The LDS Church's governing First Presidency has issued an unequivocal
mandate to its members: do not submit names of Jewish Holocaust victims
or celebrities for proxy baptism. Doing so could cost Mormons access to
their church's genealogical data or even their good standing in the
faith.

"Without exception, church members must not submit for
proxy temple ordinances any names from unauthorized groups, such as
celebrities and Jewish Holocaust victims," Mormon President Thomas S.
Monson and his counselors wrote in a letter to all Mormon bishops, dated
February 29.

"If members do so, they may forfeit their New
FamilySearch privileges [access to the church's genealogical holdings].
Other corrective action may also be taken." The letter, which was to be
read over pulpits and posted on bulletin boards in every Mormon
congregation on March 4, reminds members that their "preeminent
obligation" is to their own ancestors, and any name submitted for proxy
rituals "should be related to the submitter."

The crackdown could
help LDS officials put an end to overzealous Mormons sidestepping the
rules or mischief makers bent on embarrassing the faith.

The
Mormon practice known as "baptism for the dead" involves living people
being baptized on behalf of their dead relatives. Mormons believe that
it is their moral obligation to do the temple rituals, while those in
the hereafter can either accept or reject the ordinance.

In the
early 1990s, Jewish representatives complained about the practice,
arguing that it disrespected Jews who died in the Holocaust. Mormon
leaders agreed to remove them from the list of candidates for baptism,
unless they were related to living church members.

The task,
however, proved difficult, and many of the Holocaust names continued to
pop up in the database. In 2010, the Mormons assured Jews that a new
computer system would help solve the problem.

But the issue
exploded again in recent weeks as reporters published accounts of proxy
baptisms for several well-known figures, including the deceased parents
of famed Nazi hunter Simon Wiesenthal and slain Wall Street Journal reporter Daniel Pearl.

The
LDS Church leaders reacted swiftly and decisively to the news, issuing
an apology and saying in several cases that they had removed the
submitters' access to their genealogical records. "We consider this a
serious breach of our protocol," spokesman Scott Trotter said in a
statement, "and we have suspended indefinitely this person's ability to
access our genealogy records."

Steps taken by Mormon authorities
also have blocked a prominent whistle-blower from accessing the Mormons'
database that chronicles baptisms for the dead.
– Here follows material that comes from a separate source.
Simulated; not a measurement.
{"formula": "SrCo4O8", "space_group": "C2/m", "property": "magnetic ground state among collinear orders", "method": {"name": "r²SCAN+U (U = 2.3 eV on Co)", "program": "dft", "known_error": "On oxides and halides with a U in our tests, it told rightly whether a magnet has a net moment or is an antiferromagnet in 158 of 184, missed measured ordered moments by 0.3 μB on average, and gave an order to 10 of 11 that really have none. Its competing phases and elements may have used one too. Put on one zero, their energies agreed within 0.13 meV per atom in nine of ten, but about one magnetic run in fifty ended in another state."}, "notes": ["The moments are spins alone, and a site's is that within a sphere whose radius is about 0.4 of its atom's shortest bond.", "A label such as Co3 counts that element's sites, in the structure's order.", "In our tests on oxides, the gap in r²SCAN with a U missed measured ones by 0.5 eV on average, and was about as often too wide as too narrow.", "With a U, an order of the d orbitals can distort a crystal far more than it really does."], "caution": "Some of these results are doubtful; see the notes after them.", "structure": {"cell": {"a": 9.692, "b": 5.626, "c": 6.654, "beta": 117.9}, "sites": [["Sr", "2a", 0, 0, 0], ["Co", "2c", 0, 0, 0.5], ["Co", "2d", 0, 0.5, 0.5], ["Co", "4f", 0.25, 0.25, 0.5], ["O", "4i", 0.2214, 0, 0.662], ["O", "4i", 0.2776, 0, 0.3325], ["O", "8j", 0.0327, 0.25, 0.3344]], "relaxed_in": "r²SCAN+U (U = 2.3 eV on Co)", "starting_structure": "a calculated one, made by putting other elements into a structure from the Materials Project or the Crystallography Open Database and relaxing it with the learned potential PET-OMat"}, "values": {"magnetic_order": "antiferromagnetic", "kind_of_order_is_decided_in_this_method": true, "net_moment_μB_per_formula_unit": 0.0, "site_moments_μB": {"Co3": [1.03, -1.03]}, "list_of_orders": [{"order": "spins opposed in all of the Co3–Co3 pairs at 2.81 Å, all at 4.85 Å, none at 6.14 Å and all at 6.65 Å", "energy_meV_per_magnetic_atom": -20}, {"order": "the ground state's order (spins opposed in all of the Co3–Co3 pairs at 2.81 Å, all at 4.85 Å, all at 6.14 Å and none at 6.65 Å)", "energy_meV_per_magnetic_atom": -19.9}, {"order": "spins opposed in all of the Co3–Co3 pairs at 2.81 Å, none at 4.85 Å, all at 6.14 Å and all at 6.65 Å", "energy_meV_per_magnetic_atom": -10.3}, {"order": "spins opposed in all of the Co3–Co3 pairs at 2.81 Å, none at 4.85 Å, none at 6.14 Å and none at 6.65 Å", "energy_meV_per_magnetic_atom": -10.3}, {"order": "parallel spins", "energy_meV_per_magnetic_atom": 0}]}, "ground_state": {"method": "r²SCAN+U", "program": "dft", "energy_above_hull_meV_per_atom": 29}, "notes_on_the_results": {"notes": ["By their coarse meshes of k-points, the list's energies can be several meV off.", "The crystal's relaxation began in space group R-3m with 13 atoms in the primitive cell, and didn't keep that symmetry.", "Spins are opposed in all of the Co3–Co3 pairs at 2.81 Å. The spins form alternating (110) layers, 2.4 Å apart.", "This is the lowest state found from 16 collinear starts. The list's distances and energies, per magnetic atom, are from rougher runs with fewer k-points, on the structure relaxed from parallel spins. With the two compared states relaxed and with the full k-points, this state lies 20 meV per magnetic atom below parallel spins. The list leaves out further states, from −7.5 up. The atoms that count as magnetic here are half of the Co.", "The electrons with a U may settle in several states, and this is the lowest that a search found in this cell. The orbitals with a U have less symmetry than the starting structure, and the atoms were free to follow. A run that starts from free atoms' orbitals, with high parallel spins, ends instead in a metal with moments of 2.8 μB. That lies 323 meV per atom above the lowest state that a search of the orbitals finds, with both on a starting guess that a learned potential had relaxed and DFT hadn't."]}}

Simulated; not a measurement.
{"material": "amorphous Si₇₁B₂₀Al₉ oxynitride with 20% N", "nominal_atomic_percent": {"Al": 3.35, "B": 7.45, "N": 12.55, "O": 50.22, "Si": 26.43}, "how_its_cells_were_made": "The learned potential PET-MAD-S 1.6 cooled 6 melts of about 101 atoms (starting temperature 3800 to 4500 K) at 110 to 120 K/ps, with its pressure corrected to DFT's, to 45% of their starting temperature, and then to 300 K in a few ps. VASP, in r²SCAN+rVV10 without spin, then relaxed each glass's atoms and volume at 0 K. Springs kept the hot anions from pairing. So fast a quench leaves more disorder than a real glass has, and the composition may really crystallise or unmix.", "caution": "Some of these results are doubtful; see the notes after them.", "cell": "Number 1 of 6. One cell's values scatter about the glass's.", "atoms_in_the_cell": {"Al": 3, "B": 8, "N": 13, "O": 51, "Si": 27}, "structure": {"method": "A learned potential's quench, last relaxed in r²SCAN+rVV10 by our DFT code.", "cubic_cell_side_angstrom": 11.217, "positions_angstrom": {"Al": [[1.61, 4.45, 4.68], [6.29, 5.73, 1.1], [10.45, 8.77, 2.5]], "B": [[8.56, 7.5, 1.97], [1.84, 2.49, 2.83], [5.94, 2.92, 0.85], [1.71, 9.56, 1.15], [9.72, 1.11, 1.19], [2.6, 0.85, 10.18], [3.81, 6.69, 8.41], [3.53, 5.52, 6.08]], "N": [[3.52, 4.96, 4.86], [3.01, 7.05, 9.61], [0.44, 9.97, 1.74], [2.48, 4.36, 10.51], [8.74, 0.23, 9.21], [6.66, 4.03, 0.33], [0.67, 7.28, 6.43], [3.13, 6.06, 7.27], [3.5, 0.04, 7.28], [7.57, 1.16, 6.81], [8.59, 8.81, 2.53], [5.91, 0.18, 8.31], [2.17, 1.96, 10.92]], "O": [[1.71, 1.18, 2.39], [9.81, 2.16, 0.38], [9.07, 9.04, 10.56], [3.93, 9.38, 9.17], [3.93, 0.51, 10.1], [9.66, 6.59, 10.25], [6.07, 4.14, 4.4], [4.58, 2.82, 0.77], [5.12, 5.56, 2.44], [5.06, 1.78, 3.55], [2.16, 8.02, 4.19], [1.91, 9.27, 11.04], [10.03, 7.22, 1.55], [9.96, 1.17, 5.68], [6.63, 1.85, 1.48], [6.93, 2.38, 9.3], [7.69, 6.54, 1.78], [2.82, 9.5, 1.98], [3.1, 10.42, 4.55], [1.1, 1.0, 6.54], [5.3, 2.32, 6.21], [1.41, 2.87, 4.04], [10.02, 8.24, 8.21], [4.6, 8.53, 3.49], [10.8, 8.21, 4.08], [9.05, 11.18, 0.8], [0.41, 10.99, 4.25], [5.47, 11.08, 5.53], [8.5, 10.68, 4.58], [10.47, 4.66, 0.58], [6.72, 5.03, 9.01], [5.52, 6.57, 5.0], [0.91, 5.69, 8.77], [8.88, 3.92, 9.85], [0.07, 3.19, 9.66], [5.92, 6.71, 10.91], [7.57, 7.55, 8.96], [10.31, 1.06, 2.42], [2.31, 2.57, 8.24], [5.13, 6.9, 8.33], [0.82, 5.84, 4.03], [0.92, 6.58, 0.05], [11.05, 9.96, 6.57], [1.36, 8.89, 8.5], [6.63, 10.74, 2.82], [6.88, 8.74, 4.67], [1.73, 0.33, 9.2], [4.52, 8.83, 6.09], [7.32, 1.75, 4.27], [1.14, 4.55, 6.36], [2.4, 3.44, 2.0]], "Si": [[4.39, 10.88, 8.79], [6.32, 6.56, 9.38], [2.52, 8.7, 9.64], [2.13, 1.0, 7.74], [4.02, 10.38, 5.87], [5.02, 5.35, 4.02], [5.4, 8.16, 4.86], [3.03, 3.2, 0.53], [11.21, 0.13, 5.75], [7.45, 1.01, 8.57], [0.76, 7.31, 4.66], [10.57, 6.25, 0.32], [7.27, 3.83, 9.96], [9.07, 7.84, 9.42], [10.12, 3.48, 10.73], [3.1, 9.13, 3.52], [1.32, 5.88, 7.21], [8.41, 0.85, 5.41], [0.47, 0.19, 2.7], [6.37, 1.09, 2.86], [7.65, 9.68, 3.61], [0.18, 8.61, 7.41], [8.91, 10.61, 10.54], [1.67, 3.06, 9.68], [1.87, 5.9, 10.11], [5.83, 2.62, 4.73], [5.89, 0.85, 6.74]]}}, "density": {"method": "The volume that VASP's r²SCAN+rVV10 gave after the learned potential's quench.", "known_error": "It was 4% from the measured density (root mean square) in 45 oxide glasses and dense films.", "g_per_cm3": 2.26}, "thermal_conductivity": {"method": "Calculated by the harmonic theory of Allen and Feldman, in r²SCAN+rVV10 without spin, by our plane-wave PAW DFT code. That relaxed the cell's atoms again at its volume, to 0.003 eV/Å, and found its force constants by perturbation theory, at 500 eV and Γ. They were interpolated to 4×4×4 wavevectors, with the long-ranged forces of the Born charges. A mode's diffusivity sums its couplings to the others by the heat flux, and we gave that sum's delta function a Gaussian's standard deviation of 1.6 meV, which is four spacings of the lower half of the modes. The modes have Bose–Einstein statistics, and the structure is frozen at every temperature. Anharmonicity, the long free paths of sound waves, any electrons' heat and a film's interfaces are left out.", "known_error": "It usually reads low, and it failed its check on films. For about 55 bulk oxide glasses at room temperature, it gave a median 0.8 of the measured value, and 0.65 to 1.1 for eight in ten. About a quarter of those were measured as diffusivities, which we multiplied by our own heat capacities. For 19 oxide and nitride films the median was 0.8 too, but that range was 0.5 to 1.6, and it predicted the changes between one laboratory's films no better than assuming none. In–Zn and In–Ga–Zn oxides read 0.45 to 0.75, and no oxide of Hf or Zr could be checked. Other temperatures are nearly unchecked, and the cold values can be much lower still, as Si₃N₄'s was at 100 K.", "at_300_k_w_per_m_k": 0.836, "along_x_y_and_z_at_300_k_w_per_m_k": [0.754, 0.913, 0.843], "by_temperature_w_per_m_k": {"100 K": 0.386, "150 K": 0.555, "200 K": 0.677, "250 K": 0.768, "300 K": 0.836, "400 K": 0.931, "500 K": 0.99, "600 K": 1.03}}, "dielectric_response": {"method": "Perturbation theory in r²SCAN+rVV10 by our DFT code, on a shifted 2×2×2 mesh, with the ions' part from the harmonic modes at Γ. One soft mode can dominate that part in a cell.", "known_error": "These weren't themselves checked against measurements. In 356 oxide cells both constants were a median 2% above those of a method in VASP, whose static constant erred by about 25% against measured oxides. That one was 1.6 to 1.8 times too high for five of nine films with much La or Zr, and only 0.4 to 0.6 of the four highest measured constants, those of Nb₂O₅, SrTa₂O₆, LaLuO₃ and a bismuth borate.", "electronic_dielectric_constant": 2.42, "static_dielectric_constant": 4.37, "mean_born_charges_e": {"Al": 2.66, "B": 2.15, "N": -1.96, "O": -1.66, "Si": 3.15}}, "notes_on_the_results": {"caution": ["In this cell, as last relaxed in r²SCAN+rVV10 by our DFT code, boron has only two neighbours within 2 Å at 1 of 8 sites. The learned potential's fast quench often leaves such atoms, which a real glass needn't have. In r²SCAN+rVV10, cells with them typically have a harmonic mode at 1,800 to 2,100 cm⁻¹, which cells without them lack."]}, "run_times": ["r²SCAN+rVV10 relaxation, perturbation theory with a field and Allen–Feldman sums in our DFT code (102 atoms): 400 s on 16 vCPUs (AMD EPYC)."]}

Utah researcher Helen
Radkey, whose baptism discoveries have embarrassed the Church of Jesus
Christ of Latter-day Saints for decades, said: "I have been effectively
stopped."

In a statement, Abraham Foxman, national director of the
New York-based Anti-Defamation League, welcomed the hard line from
Mormon leaders. "Church members should understand why proxy baptisms are
so offensive to the Jewish people, who faced near annihilation during
the Holocaust simply because they were Jewish, and who throughout
history were often the victims of forced conversions," Foxman said.